• **Work task**: Use the entries below and reproduce exactly the lines from the one containing "O -6.616 -10.377 1.139" down to the one containing "O -7.846 -11.568 3.321", both of them included.

• **Data to use**:
Si -6.625 -1.655 9.73
Si 0.004 -1.654 9.731
Si -13.245 -1.648 9.73
Zr -3.313 1.652 9.733
O -3.312 -0.434 10.145
O -16.526 -9.51 10.177
O -9.939 -9.501 10.155
O -9.938 -7.06 10.157
O -3.312 -7.068 10.15
O -9.932 -2.873 10.158
O -3.309 -2.865 10.15
O -9.932 -0.433 10.155
O -13.258 -9.496 10.8
O -6.637 -9.502 10.796
O -13.257 -7.058 10.8
O -6.63 -7.06 10.798
O -13.242 -2.87 10.802
O -6.627 -2.875 10.8
O -6.63 -0.433 10.798
O 0.01 -0.432 10.798
Si -16.551 -8.277 11.227
Si -9.935 -8.282 11.227
Si -3.312 -8.287 11.228
Zr -13.245 -4.965 11.225
Zr -6.601 -4.968 11.235
Si -9.929 -1.652 11.228
Si -3.31 -1.648 11.231
Zr -6.627 1.654 11.227
Zr -0.001 1.656 11.232
O -4.523 -4.966 11.616
O -2.088 -4.966 11.614
O -17.778 -11.596 11.656
O -15.337 -11.599 11.656
O -11.149 -4.968 11.653
O -8.709 -4.969 11.653
O -4.533 1.645 11.654
O -2.096 1.643 11.654
O 2.092 1.669 11.655
O -15.336 -8.278 12.311
O -11.156 -8.284 12.296
O -8.715 -8.283 12.298
O -4.546 -8.312 12.277
O -11.15 -1.653 12.299
O -8.71 -1.655 12.301
O -4.543 -1.625 12.28
O -2.077 -1.623 12.279
Zr -13.25 -8.277 12.723
Zr -6.611 -8.272 12.725
Si -9.927 -4.972 12.727
Si -3.305 -4.967 12.717
Zr -13.243 -1.652 12.722
Zr -6.608 -1.664 12.728
Zr -0.01 -1.664 12.728
Si -3.314 1.632 12.733
Si -9.935 1.651 12.725
O -13.246 -10.37 13.149
O -6.634 -10.371 13.147
O -13.233 -6.184 13.146
O -6.6 -6.183 13.146
O -6.6 -3.753 13.146
O -13.231 -3.746 13.147
O -6.631 0.437 13.146
O 0.008 0.438 13.147
O -3.307 -6.253 13.662
O -3.307 -3.683 13.666
O -16.557 -10.374 13.795
O -9.937 -10.381 13.793
O -9.933 -6.195 13.793
O -9.932 -3.748 13.794
O -9.935 0.433 13.799
O -3.313 0.42 13.809
Zr -9.932 -8.29 14.222
Zr -3.312 -8.201 14.242
Si -13.229 -4.966 14.222
Si -6.574 -4.968 14.241
Zr -9.929 -1.66 14.223
Zr -3.309 -1.733 14.244
Si -6.625 1.654 14.22
Si -0.001 1.656 14.22
O -14.463 -8.279 14.647
O -12.025 -8.281 14.642
O -7.848 -8.281 14.647
O -5.417 -8.291 14.637
O -12.023 -1.654 14.644
O -7.847 -1.656 14.649
O -5.416 -1.643 14.638
O -1.205 -1.643 14.638
O -14.455 -4.965 15.282
O -12.011 -4.968 15.294
O -7.842 -4.968 15.268
O -5.393 -4.967 15.332
O -7.846 1.655 15.292
O -5.408 1.652 15.293
O -1.22 1.654 15.293
O 1.217 1.658 15.293
Si -13.242 -8.28 15.718
Si -6.625 -8.281 15.718
Zr -9.904 -4.973 15.727
Zn -3.308 -4.964 15.723
Si -6.623 -1.654 15.72
Zr -3.312 1.622 15.715
Zr -9.936 1.659 15.722
O -16.557 -9.501 16.131
O -9.937 -9.512 16.141
O -9.935 -7.071 16.142
O -9.932 -2.871 16.144
O -3.311 -2.885 16.108
O -9.935 -0.434 16.146
O -3.311 -0.438 16.17
O -13.236 -9.502 16.785
O -13.237 -7.06 16.786
O -6.638 -7.073 16.799
O -13.237 -2.875 16.787
O -6.635 -2.862 16.801
O -6.623 -0.429 16.789
Si -9.937 -8.291 17.213
Zr -13.247 -4.968 17.22
Zr -6.55 -4.968 17.196
Si -9.935 -1.654 17.219
Zr -6.622 1.655 17.218
O -11.146 -4.967 17.642
O -8.703 -4.967 17.628
O -8.716 1.666 17.643
O -4.533 1.652 17.642
O -15.324 -8.312 18.265
O -11.157 -8.283 18.286
O -11.156 -1.654 18.288
O -8.716 -1.644 18.292
Zr -13.258 -8.271 18.714
Si -9.917 -4.964 18.706
Si -9.934 1.679 18.721
O -13.263 -6.183 19.133
O -13.263 -3.751 19.133
O -6.615 2.873 19.135
O -9.936 0.448 19.783
O -9.933 2.891 19.797
Si -13.29 -4.967 20.226
O -12.019 -1.654 20.637

A periodic cell (O168Si42ZnZr41), relaxed in r2SCAN:
252
Lattice="-13.2452 0 5.988 -6.6226 -13.2452 0 3.3113 3.3113 14.9701" pbc="T T T"
Si -3.306 -4.974 0.754
O -6.616 -10.377 1.139
O -6.629 -12.823 1.199
O -9.947 -12.808 1.824
O -3.352 -6.187 1.843
O -3.304 -3.747 1.819
Si -6.628 -11.562 2.233
Si -6.632 -5.016 2.215
Zr -3.312 -1.649 2.242
O -5.348 -8.271 2.706
O -5.404 -1.652 2.671
O -1.222 -1.657 2.665
O -7.902 -8.276 2.808
O -12.041 -11.577 3.326
O -7.846 -11.568 3.321
O -7.842 -4.993 3.309
O -5.414 -4.995 3.304
Zr -9.939 -11.58 3.743
Si -6.598 -8.274 3.749
Zr -9.932 -4.972 3.739
Zr -3.325 -4.949 3.74
Si -6.624 -1.661 3.744
O -9.981 -9.504 4.186
O -3.27 -7.051 4.217
O -9.979 -7.048 4.185
O -9.934 -2.875 4.167
O -3.318 -2.868 4.162
O -3.316 -0.43 4.163
O -13.315 -9.483 4.837
O -6.582 -9.491 4.836
O -13.321 -7.073 4.827
O -6.585 -7.059 4.839
O -6.621 -2.88 4.815
O -6.631 -0.439 4.815
O 0 -0.432 4.806
Zr -13.26 -11.599 5.237
Zr -6.631 -11.577 5.232
Si -9.961 -8.276 5.241
Zr -13.249 -4.959 5.233
Zr -6.624 -4.974 5.233
Si -9.932 -1.654 5.238
Si -3.314 -1.648 5.235
O -17.775 -11.582 5.654
O -15.347 -11.551 5.672
O -11.171 -11.588 5.674
O -8.726 -11.588 5.664
O -11.161 -4.966 5.67
O -8.714 -4.966 5.662
O -4.527 -4.96 5.653
O -2.084 -4.954 5.659
O -11.192 -8.276 6.315
O -8.738 -8.276 6.312
O -4.52 -8.276 6.339
O -11.15 -1.656 6.312
O -8.713 -1.653 6.313
O -2.092 -1.653 6.302
O -4.532 -1.65 6.309
O -15.764 -8.26 6.366
Si -16.572 -11.56 6.742
Si -9.944 -11.588 6.738
Zr -13.255 -8.277 6.723
Zr -6.625 -8.273 6.737
Si -9.934 -4.965 6.734
Si -3.307 -4.964 6.725
Zr -6.62 -1.658 6.739
Zr -13.246 -1.648 6.734
O -0.001 0.447 7.15
O -13.275 -10.358 7.163
O -6.636 -10.362 7.164
O -13.267 -6.198 7.157
O -6.614 -6.181 7.171
O -13.249 -3.752 7.151
O -6.612 -3.745 7.169
O -6.629 0.443 7.159
O -9.943 -10.368 7.81
O -16.619 -10.343 7.827
O -9.936 -6.185 7.807
O -3.309 -6.181 7.804
O -9.927 -3.745 7.807
O -3.313 -3.744 7.796
O -3.318 0.439 7.815
O -9.936 0.455 7.806
Si -13.259 -11.585 8.233
Si -6.629 -11.585 8.23
Zr -9.933 -8.278 8.233
Si -13.252 -4.969 8.225
Si -6.612 -4.963 8.244
Zr -9.932 -1.649 8.227
Zr -3.308 -1.65 8.228
Zr -3.313 -8.284 8.251
Zr -16.563 -8.265 8.371
O -14.459 -8.279 8.627
O -12.033 -8.282 8.641
O -1.217 -1.62 8.631
O -7.848 -8.262 8.659
O -5.41 -8.28 8.659
O -12.022 -1.656 8.652
O -5.398 -1.662 8.657
O -7.837 -1.646 8.662
O -18.658 -11.582 9.312
O -14.477 -11.59 9.306
O -12.035 -11.581 9.302
O -14.472 -4.97 9.296
O -12.027 -4.971 9.293
O -7.833 -4.963 9.312
O -5.393 -4.963 9.327
O -1.227 1.652 9.303
O 1.215 1.663 9.301
Zr -16.574 -11.598 9.734
Si -13.244 -8.282 9.72
Si -6.627 -8.267 9.732
Zr -9.926 -4.965 9.725
Zr -3.296 -4.964 9.698
Si -6.614 -1.656 9.732
Si -13.244 -1.65 9.719
Si 0.004 -1.628 9.699
Zr -3.318 1.649 9.734
O -9.936 -7.062 10.149
O -9.925 -2.874 10.147
O -3.262 -2.877 10.137
O -9.931 -0.437 10.146
O -16.513 -9.498 10.205
O -9.936 -9.501 10.152
O -3.354 -7.065 10.169
O -3.345 -0.445 10.174
O -13.256 -9.499 10.793
O -6.649 -9.494 10.794
O -13.253 -7.062 10.786
O -6.607 -7.049 10.807
O -13.243 -2.872 10.787
O -6.619 -2.874 10.807
O -6.59 -0.441 10.811
O 0.009 -0.419 10.786
Si -9.93 -8.28 11.224
Si -3.323 -8.307 11.228
Zr -13.24 -4.963 11.205
Zr -6.612 -4.959 11.249
Si -9.925 -1.656 11.22
Si -3.295 -1.678 11.233
Zr -6.627 1.653 11.227
Zr -0.001 1.674 11.223
Si -16.538 -8.275 11.275
O -2.053 -5.087 11.537
O -17.776 -11.595 11.649
O -11.144 -4.966 11.636
O -8.704 -4.969 11.647
O 2.091 1.659 11.647
O -15.335 -11.608 11.654
O -4.484 -4.823 11.708
O -2.095 1.647 11.653
O -4.533 1.653 11.657
O -4.555 -8.37 12.276
O -15.321 -8.275 12.336
O -11.152 -8.284 12.292
O -8.713 -8.277 12.297
O -4.484 -1.775 12.347
O -11.146 -1.654 12.287
O -8.705 -1.652 12.293
O -2.07 -1.633 12.294
Zr -13.235 -8.28 12.724
Zr -6.616 -8.275 12.728
Si -3.218 -5.137 12.655
Si -9.927 -4.968 12.715
Zr -6.615 -1.663 12.731
Zr -13.241 -1.64 12.702
Zr 0.014 -1.615 12.691
Si -9.935 1.65 12.722
Si -3.312 1.652 12.728
O -13.247 -10.374 13.145
O -6.64 -10.366 13.146
O -13.224 -6.184 13.116
O -6.599 -6.179 13.148
O -13.224 -3.735 13.117
O -6.61 0.431 13.149
O 0.008 0.45 13.145
O -6.637 -3.747 13.155
O -3.383 -6.342 13.638
O -2.694 -3.887 13.738
O -16.555 -10.374 13.791
O -9.932 -10.375 13.8
O -9.931 -6.19 13.785
O -9.926 -3.746 13.784
O -9.935 0.432 13.796
O -3.314 0.431 13.807
Zr -9.93 -8.278 14.217
Zr -3.325 -8.282 14.245
Si -13.222 -4.959 14.175
Si -6.601 -4.966 14.239
Zr -9.93 -1.659 14.213
Si -6.619 1.653 14.22
Si -0.003 1.666 14.222
Zr -3.286 -1.625 14.267
O -12.022 -8.289 14.633
O -5.423 -8.299 14.644
O -7.838 -1.655 14.642
O -5.401 -1.655 14.64
O -12.021 -1.631 14.619
O -1.199 -1.642 14.634
O -14.459 -8.271 14.654
O -7.853 -8.269 14.651
O -1.765 -4.562 14.702
O -14.448 -4.96 15.233
O -12.008 -4.965 15.254
O -7.85 -4.98 15.286
O -5.412 -4.931 15.318
O -7.84 1.653 15.29
O -5.4 1.656 15.293
O -1.223 1.655 15.294
O 1.215 1.662 15.294
Si -13.233 -8.287 15.715
Si -6.633 -8.275 15.723
Zr -9.911 -4.972 15.709
Si -6.619 -1.657 15.718
Zr -9.934 1.648 15.711
Zr -3.314 1.663 15.729
Zn -3.534 -5.059 15.954
O -16.55 -9.508 16.121
O -9.939 -9.497 16.149
O -9.941 -7.061 16.137
O -9.936 -2.879 16.136
O -3.346 -2.866 16.057
O -9.924 -0.44 16.137
O -3.301 -0.433 16.151
O -13.246 -2.86 16.732
O -13.232 -9.505 16.787
O -13.215 -7.063 16.778
O -6.632 -7.06 16.799
O -6.643 -2.866 16.799
O -6.618 -0.432 16.786
Zr -13.215 -4.961 17.123
Si -9.945 -8.273 17.218
Zr -6.603 -4.96 17.217
Si -9.927 -1.659 17.207
Zr -6.624 1.654 17.215
O -11.157 -4.99 17.612
O -8.715 1.653 17.638
O -4.531 1.652 17.641
O -8.723 -4.966 17.656
O -15.33 -8.33 18.26
O -11.165 -8.272 18.293
O -8.719 -1.667 18.292
O -11.151 -1.645 18.275
Zr -13.263 -8.277 18.71
Si -9.959 -4.971 18.705
Si -9.936 1.654 18.711
O -13.193 -3.705 19.005
O -13.352 -6.161 19.1
O -6.617 2.878 19.138
O -9.94 0.428 19.778
O -9.93 2.859 19.797
Si -13.42 -4.878 20.065
O -12.022 -1.673 20.636

A periodic cell (O64Si16ZnZr15), relaxed in HSE06:
96
Lattice="6.6226 -6.6226 5.988 6.6226 6.6226 5.988 -6.6226 -6.6226 5.988" pbc="T T T"
O -1.203 -1.687 2.666
O 1.231 -1.66 2.71
Si -0.01 -1.667 3.758
Zr 3.312 1.641 3.76
O 3.335 -2.856 4.162
O 3.301 -0.438 4.176
O -0.062 -0.461 4.845
O -0.054 -2.867 4.857
Zr -0.004 -4.981 5.236
Si 3.318 -1.653 5.26
O 4.517 -4.958 5.647
O -4.517 -4.947 5.668
O -2.093 -4.94 5.673
O 2.085 -4.91 5.653
O 2.1 1.649 5.671
O 4.532 1.638 5.655
O 2.059 -1.668 6.3
O 4.493 -1.622 6.352
Si 3.308 -4.939 6.723
Zr 0.037 -1.669 6.738
Si 3.324 1.646 6.741
Si -3.31 -4.941 6.752
Zr 6.661 4.978 6.761
Zn 6.39 -1.76 6.982
O 6.639 -3.775 7.129
O 6.585 0.467 7.083
O 0.044 -6.184 7.153
O 6.629 -6.206 7.194
O -0.046 -3.75 7.189
O 6.639 2.885 7.168
O -3.297 -6.168 7.824
O 3.306 -6.168 7.77
O 3.318 -3.733 7.816
O 3.302 0.44 7.827
O 3.348 2.869 7.804
O -3.332 -3.74 7.852
Zr 3.353 -8.271 8.173
Si 0.014 -4.985 8.249
Si 6.636 -4.949 8.231
Zr 3.353 -1.637 8.249
Si 6.61 1.621 8.213
Zr -3.291 -8.263 8.26
O 1.256 -8.411 8.55
O -1.185 -1.656 8.64
O 1.235 -1.665 8.648
O -1.169 -8.152 8.71
O 7.92 -1.669 8.702
O 5.371 -1.66 8.796
O 7.842 -4.981 9.33
O 1.238 -4.943 9.312
O 5.42 -4.941 9.317
O 5.402 1.64 9.312
O 7.823 1.649 9.305
O -1.174 -5.073 9.361
Si 0.091 -8.463 9.661
Zr 3.33 -4.916 9.708
Si 0.031 -1.661 9.733
Si 6.673 -1.662 9.74
Zr 3.297 1.658 9.734
Zr 9.933 1.676 9.733
O 3.358 -7.015 10.033
O 3.208 -9.463 10.121
O 3.306 -2.856 10.182
O 10.018 -2.877 10.191
O 3.303 -0.42 10.184
O 9.988 -0.431 10.186
O -0.077 -9.668 10.641
O 0.613 -7.222 10.752
O 0.017 -2.881 10.812
O 6.678 -2.874 10.835
O 0.027 -0.462 10.822
O 6.677 -0.444 10.825
Si 3.117 -8.185 11.089
Zr 6.62 -4.969 11.232
Si 9.986 -1.651 11.248
Zr -0.007 -11.598 11.251
Zr 0.027 -4.926 11.282
Si 3.332 -1.639 11.252
O 2.115 -4.946 11.649
O 1.516 -7.875 11.678
O 4.532 -4.987 11.66
O 8.758 -1.654 12.286
O 2.124 -1.649 12.341
O 4.553 -1.645 12.327
O 11.195 -1.65 12.317
O 4.062 -8.262 12.367
Si 3.319 -4.969 12.74
Zr 6.652 -1.66 12.701
O 6.62 -6.212 13.13
O 6.586 -3.773 13.162
O 3.252 -6.179 13.824
O 3.341 -3.743 13.811
Si 6.611 -5.007 14.225
Zr 3.329 -8.264 14.36
O 5.38 -5.068 15.271
O 7.845 -5.021 15.277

• **Your response**:
O -6.616 -10.377 1.139
O -6.629 -12.823 1.199
O -9.947 -12.808 1.824
O -3.352 -6.187 1.843
O -3.304 -3.747 1.819
Si -6.628 -11.562 2.233
Si -6.632 -5.016 2.215
Zr -3.312 -1.649 2.242
O -5.348 -8.271 2.706
O -5.404 -1.652 2.671
O -1.222 -1.657 2.665
O -7.902 -8.276 2.808
O -12.041 -11.577 3.326
O -7.846 -11.568 3.321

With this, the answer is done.